**PROBLEM STATEMENT:** According to the blog post about settling back in Dallas, how many weeks has it been?

Saturday, March 19, 2011

Another time, another town, another everything...

I've been meaning to update the blog for a few weeks now, but as you can probably imagine I've been a little busy!  Trying to get settled in at both work and the new apartment has taken up a considerable amount of my time since arriving back in Dallas. 

It's kind of like deja vu being back...though obviously things are quite different this time around.  I still live in the same part of town that I did before, but am much less interested in the uptown scene these days and wasn't nearly as concerned with living in the most happening or fanciest apartment complex.  This time it was all about what worked for me and Ella and was convenient enough to get to work.  And even though its taken quite a bit of work (from both me and the maintenance guys) to get it into the kind of shape I wanted...it is really starting to look like home!  Of course there are still boxes to unpack and things to be hung...in time it will all get done. It's only been 5 weeks after all!

**DATASET EXCERPT:**
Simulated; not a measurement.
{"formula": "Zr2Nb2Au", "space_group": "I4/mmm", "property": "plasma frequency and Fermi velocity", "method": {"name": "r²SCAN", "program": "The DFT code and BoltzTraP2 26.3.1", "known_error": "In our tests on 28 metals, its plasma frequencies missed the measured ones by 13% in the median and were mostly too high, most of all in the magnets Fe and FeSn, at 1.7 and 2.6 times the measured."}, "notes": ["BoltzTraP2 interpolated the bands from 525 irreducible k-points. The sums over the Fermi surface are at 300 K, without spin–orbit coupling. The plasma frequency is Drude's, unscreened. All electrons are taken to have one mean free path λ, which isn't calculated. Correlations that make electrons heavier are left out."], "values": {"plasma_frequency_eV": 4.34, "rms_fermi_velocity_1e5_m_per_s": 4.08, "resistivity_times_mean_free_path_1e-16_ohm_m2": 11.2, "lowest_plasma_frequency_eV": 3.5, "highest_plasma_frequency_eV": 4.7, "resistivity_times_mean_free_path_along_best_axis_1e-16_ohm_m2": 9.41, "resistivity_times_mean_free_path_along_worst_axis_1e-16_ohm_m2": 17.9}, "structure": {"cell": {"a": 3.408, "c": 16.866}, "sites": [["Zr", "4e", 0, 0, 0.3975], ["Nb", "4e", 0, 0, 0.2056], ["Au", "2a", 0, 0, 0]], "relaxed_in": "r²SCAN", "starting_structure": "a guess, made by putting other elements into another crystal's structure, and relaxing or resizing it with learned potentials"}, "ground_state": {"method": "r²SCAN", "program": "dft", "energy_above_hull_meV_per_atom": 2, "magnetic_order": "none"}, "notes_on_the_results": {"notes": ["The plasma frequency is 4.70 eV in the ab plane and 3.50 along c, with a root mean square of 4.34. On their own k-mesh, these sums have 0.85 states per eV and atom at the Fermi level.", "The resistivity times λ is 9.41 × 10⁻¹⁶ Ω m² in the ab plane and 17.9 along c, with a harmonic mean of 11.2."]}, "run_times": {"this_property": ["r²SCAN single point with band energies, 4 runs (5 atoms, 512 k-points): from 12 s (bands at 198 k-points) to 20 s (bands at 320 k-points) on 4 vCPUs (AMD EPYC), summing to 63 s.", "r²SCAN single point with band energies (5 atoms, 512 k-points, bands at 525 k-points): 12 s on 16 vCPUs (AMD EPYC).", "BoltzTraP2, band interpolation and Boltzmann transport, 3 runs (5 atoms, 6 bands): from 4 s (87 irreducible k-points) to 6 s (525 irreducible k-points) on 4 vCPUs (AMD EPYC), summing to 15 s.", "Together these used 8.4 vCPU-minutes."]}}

**RESPONSE AREA:** 5 weeks.